Costlier fill-ups represent the most direct and visible economic impact of the ongoing conflict for many U.S. consumers. Analysts warn that this sustained financial pressure could influence upcoming midterm election races, making energy costs a central political issue.
The research and consulting firm S&P Global has modeled three near-term price outlooks, citing "extreme uncertainty" associated with the Iran war and threats to oil supplies. In a statement, an S&P analyst noted that "even in the most optimistic of these scenarios, in which flows through Hormuz recover quickly with no restrictions, U.S. retail gasoline prices are likely to face an uphill battle to return to pre-war levels until 2027."
Researchers and analysts generally align with Secretary Wright's slower price-drop prediction.
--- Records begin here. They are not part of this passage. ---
{"formula": "Mg2Cd4SeS4Te", "sg": "Cm", "xc": "HSEsol", "remark": "doubtful: it includes the strain energy of another functional's geometry", "energy of mixing from Mg2Cd4Se5Te and Mg2Cd4S5Te in the Cm structure [meV/atom]": 1.360}
{"formula": "Li3PS2O2", "sg": "Fmm2", "xc": "HSE06", "remark": "doubtful", "hole mass (harmonic mean over directions) [m_e]": 1.156}
{"formula": "(010)-oriented ordered Mg₀.₂₅Cd₀.₇₅S₀.₅Te₀.₅ surface", "sg": "Cm", "case": "8.7 Å thick film", "xc": "r2SCAN", "surface energy [J/m²]": 0.35}
{"formula": "(11-20)-oriented SnMnTl₂Cl₆ surface", "sg": "R-3", "case": "7.4 Å thick film", "xc": "PBEsol", "remark": "not the ground state", "surface energy [J/m²]": 0.11}
{"formula": "MnCs₂Cl₆", "sg": "Fm-3m", "xc": "WC", "calculated band gap [eV]": 1.41}
{"formula": "ringwoodite (magnesium orthosilicate)", "case": "Cd replacing Si (CdSi), dopant: Cd, 25%", "experiment": "undoped Mg2SiO4 (forsterite, Pnma): band gap 8.8 eV", "xc": "GW (G0W0 from HSE06)", "remark": "doubtful: the cells may differ in a second way, such as a distortion that only some of them made, so their differences needn't come from the stated change", "calculated widest gap near the Fermi level [eV]": 2.868, "calculated gap between filled and empty levels [eV]": 2.684}
{"formula": "YIr2O6", "sg": "P-31m", "case": "(11-20) surface, 7.8 Å film", "xc": "LDA", "remark": "not the ground state; doubtful: it includes the strain energy of another functional's geometry", "surface energy [J/m²]": 1.77}
{"formula": "GaAlNi₄TiSc", "sg": "Imm2", "xc": "rMS-RPBEl", "remark": "doubtful: it includes the strain energy of another functional's geometry", "formation energy [eV per atom]": -0.57}
{"formula": "(111)-oriented PdSr₂Ba₆ surface", "sg": "Fm-3m", "case": "21.6 Å thick film", "xc": "HISS", "remark": "doubtful", "work function [eV]": 2.33}
{"formula": "(10-10)-oriented AuIr₂Y₃Mg₃ surface", "sg": "P-62m", "case": "12.7 Å thick film", "xc": "HSE06", "remark": "doubtful: it includes the strain energy of another functional's geometry", "surface energy [J/m²]": 1.19}
{"formula": "Ti8SiGeC4S2", "sg": "Imm2", "xc": "PBEsol", "volume [Å³ per atom]": 12.5}
{"formula": "(010)-oriented Ta₃O₇F surface", "sg": "Cmmm", "case": "5.3 Å thick film", "xc": "PBEsol", "surface energy [J/m²]": 1.47}
{"formula": "(010)-oriented TaTi₂Zr₃N₆ surface", "sg": "C2/m", "case": "4.7 Å thick film", "xc": "r2SCAN", "density of states within about 0.2 eV of the Fermi level [states/eV per atom]": 0.548}
{"formula": "Ca2Y4Ag3", "sg": "Amm2", "xc": "WC", "remark": "doubtful: it includes the strain energy of another functional's geometry", "energy of mixing from Ca2Ag and Y2Ag in the P-62m structure [meV/atom]": 62.15}
{"formula": "SbBrCl₃", "sg": "P1", "case": "neutral vacant Br site (VBr) (site 1 of 2), 30 atoms/cell", "xc": "HSE06+D3(BJ)", "calculated widest gap near the Fermi level [eV]": 1.519, "calculated gap between filled and empty levels [eV]": 1.057, "net spin moment of the cell [μB]": 1, "largest spin moment on one atom [μB]": 0.298}
{"formula": "Rh₉La₃B₂Ge", "sg": "P-3m1", "xc": "SOGGA", "formation energy [eV per atom]": -0.61}
{"formula": "Cd2Mn3O8", "sg": "C2/m", "case": "N substituting for O (site 1 of 3), 1 in 16", "xc": "r2SCAN", "remark": "not the ground state; doubtful", "net spin moment of the cell [μB]": 17, "largest spin moment on one atom [μB]": 2.681}
{"formula": "RbLiRuF6", "sg": "P312", "case": "(11-20) surface, 7.9 Å film", "xc": "PBEsol", "electron affinity [eV]": 6.01}
{"formula": "holmium dodecaboride (HoB₁₂)", "sg": "Fm-3m", "case": "(001) surface, 7.4 Å thick film", "xc": "r2SCAN", "magnetic moment [μB per atom]": 0.28}
{"formula": "Pb₂HgBeS₄", "sg": "P-42m", "xc": "PBEsol", "onset of strong absorption (10 per μm) [eV]": 1.521, "reflectance at 589 nm [%]": 31.45, "refractive index at 589 nm": 3.213, "extinction coefficient at 589 nm": 0.998, "refractive index at 193 nm": 1.482, "extinction coefficient at 193 nm": 1.721}
{"formula": "In2Ga2S3Se", "sg": "Cm", "case": "sheet, 1 layer", "xc": "HSE06+D3", "remark": "doubtful", "electron affinity [eV]": 3.94}
{"formula": "Zn₃Ni₂Hf₂", "sg": "C2/m", "xc": "HSE06", "remark": "doubtful: it includes the strain energy of another functional's geometry", "formation energy [eV per atom]": -0.36}
{"formula": "Pd5Au2Zn2", "sg": "C2/m", "xc": "r2SCAN", "shortest distance between two atoms [Å]": 2.618}
{"formula": "Hf2ZrTiN4", "sg": "R-3m", "case": "(11-20) surface, 4.7 Å film", "xc": "r2SCAN+rVV10", "work function [eV]": 3.44}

Simulation summary

- CaNi$_2$O$_5$ (Pmmn), substitutional Pt on the Ni site, 1-in-8 replacement: r2SCAN+rVV10 density of states within about 0.4 eV of the Fermi energy 0.253 states/eV per atom, spin polarization P close to the Fermi level 25.37 %, total magnetic moment per cell 6.25 μ_B, maximum site-projected spin moment 0.931 μ_B
- W$_2$Fe$_3$Si (P6$_3$/mmc): PBEsol+DMFT largest local d moment surviving at long times in the paramagnet 0.770 μ_B, instantaneous d-shell moment (maximum over sites) 1.877 μ_B
- Ta$_3$Nb$_4$Co$_6$ (R-3m): HSE06 calculated band-gap energy 0.00 eV
- ZrNb2Al (P4/mmm), In substituting for Al, 1 in 8: HSE06 substitution energy 0.46 eV
- KCrC4H4O10 (C2/m), neutral O vacancy (site 3 of 3), 40-atom cell: GGA-PBEsol average outward movement of the atoms coordinating the defect site -0.060 Å, maximum change in position of a host atom 0.143 Å
- Ta$_2$W$_3$S$_5$Se$_5$ (Cm), neutral S vacancy (site 2 of 5), 30-atom supercell: optB88-vdW density of states within about 0.4 eV of the Fermi energy 0.334 states/eV per atom
- KBaSb (P31m), neutral Ba interstitial, 27-atom cell: r²SCAN (remark: doubtful: the moment doesn't fit the electron count, so bands are partly filled on this k-mesh) total magnetic moment per cell 1.754 μ_B, maximum site-projected spin moment 0.265 μ_B
- CaPdTeO6 (P312): HSE06 lattice parameter along the a axis 5.137 Å, lattice parameter c 5.076 Å, volumetric mass density 5.298 g/cc, mean distance to the closest neighbouring atom 1.982 Å, average distance d$_{avg}$ from Te to the 6 nearest atoms 1.925 Å
- Ti6V6Mn2Cu (Fmmm): r²SCAN volume 14.1 Å³/atom
- Mg2TiCuZn2CdSi2 (Amm2): r²SCAN volume 16.3 Å³/atom
- CoPtNi$_2$Al$_2$ (P4mm): PET-OMat-S (machine-learned potential) ΔE$_f$ -0.44 eV atom⁻¹
- (101)-oriented Co$_4$PdAl$_5$ surface (P4/mmm), 8.3 Å thick film: BEEF-vdW (remark: doubtful: it includes the strain energy of another functional's geometry) E$_{surf}$ 2.50 J/m^2
- (110)-oriented ScHfIrPd surface (F-43m), 6.9 Å thick film: MVS E$_{vac}$ − E$_F$ 4.01 eV
- HfSnPtS$_6$ (Cm): r2SCAN+D3(BJ) (remark: doubtful) hole conductivity effective mass (directional harmonic mean) 1.215 m_e
- Ca$_4$Zn$_3$Sn (R-3m), substitutional In on the Zn site (8-fold site), 1-in-12 replacement: BLYP (remark: doubtful: it includes the strain energy of another functional's geometry) substitution energy -0.61 eV
- La3CoBi (I4/mcm), (100) surface, 11.2 Å film: HSE06 E$_{vac}$ − E$_F$ 2.20 eV
- W$_3$Ge (Pm-3n), neutral W vacancy, W-rich environment, 32 atoms per supercell: PET-OMat-S (machine-learned potential) E$_f$ 1.28 eV
- Mg2InAl3O8 (C2/m), neutral Mg vacancy, 28-atom cell, from the pure elements: SCAN (remark: doubtful: it includes the strain energy of another functional's geometry) E$_f$ 8.79 eV
- BaTiO$_3$ (P2$_1$/m), substitutional Y on the Ba site, 1-in-6 replacement: GGA-PBEsol total magnetic moment per cell 1 μ_B, maximum site-projected spin moment 0.260 μ_B
- NaAg2AsO4 (I-42m): MACE-MPA-0 (machine-learned potential) stiffness matrix element C44 10.13 GPa, Poisson's ratio ν$_H$ in the Hill approximation 0.400, polycrystalline longitudinal sound velocity 3.868 km s⁻¹, v$_t$ (polycrystal) 1.580 km s⁻¹, Debye temperature from elastic wave velocities 210.7 K
- Ca$_2$V$_2$O$_7$ (C2/m): LDA volume 14.1 Å³/atom
- MgSiO3 post-perovskite (Cmcm), Bi substituting for Si, 8.33% Bi: GW (G0W0 from r2SCAN) calculated maximum gap around the Fermi energy 2.471 eV, calculated gap between the highest occupied and lowest unoccupied levels 2.033 eV; vs measured: undoped MgSiO3 (enstatite, Pbca): band gap = 8.8 eV (300 K, normal-incidence specular reflectance)
- Ga4SeSTe4 (Cm): LDA (remark: doubtful) hole conductivity effective mass (directional harmonic mean) 0.357 m_e
- Rb$_2$CdZn$_2$S$_4$ (C2/m): GAM (remark: doubtful: it includes the strain energy of another functional's geometry) ΔE$_f$ -0.74 eV atom⁻¹
- CoPt3Se8 (R-3m), Pd substituting for Pt, 16.7% Pd: rVV10 density of states within about 0.4 eV of the Fermi energy 0.445 states/eV per atom
- TaSi$_2$ (P3$_2$12), substitutional Cr on the Si site, 1-in-18 replacement: GGA-PBEsol density of states within about 0.4 eV of the Fermi energy 0.375 states/eV per atom, spin polarization P close to the Fermi level 9.50 %, total magnetic moment per cell 1.82 μ_B, maximum site-projected spin moment 1.667 μ_B
- TiCr$_2$Pt$_9$ (P4/mmm), substitutional Fe on the Cr site, 1-in-8 replacement: GGA-PBEsol density of states within about 0.4 eV of the Fermi energy 0.912 states/eV per atom, spin polarization P close to the Fermi level 39.82 %, total magnetic moment per cell 23.99 μ_B, maximum site-projected spin moment 3.340 μ_B
- Hf$_2$Zr$_2$FeNiAs$_2$ (Pm): r2SCAN+rVV10 volume 17.2 Å³/atom
- Sc6Zn2Cd3Si (Amm2): HISS density of states within about 0.4 eV of the Fermi energy 0.465 states/eV per atom, formation energy referenced to the Cmmm phases of Sc$_6$Zn$_5$Si and Sc$_6$Cd$_5$Si 18.84 meV atom⁻¹
- LaCo$_4$B (P6/mmm), substitutional Sr on the La site (20-fold site), 1-in-6 replacement: r²SCAN lattice parameter along the a axis 5.165 Å, lattice parameter c 6.738 Å, mean dopant–neighbour distance over the 20 closest atoms 3.177 Å, lattice volume change on a per-atom basis 0.579 %
- (010)-oriented ordered In$_{0.6}$Al$_{0.4}$P$_{0.6}$Sb$_{0.4}$ surface (Cm), 4.2 Å thick film: GGA-PBEsol electron affinity χ 3.70 eV
- (001)-oriented Rh$_6$Zn$_5$B surface (Immm), 12.2 Å thick film: GGA-PBEsol E$_{surf}$ 1.83 J/m^2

The unpredictable nature of the conflict means the country could still face additional price spikes, further complicating the economic landscape for consumers and policymakers alike.
The divergence in official forecasts highlights the challenges in predicting energy markets during geopolitical turmoil. While the administration projects different timelines, the consensus points to a prolonged period of elevated costs at the pump.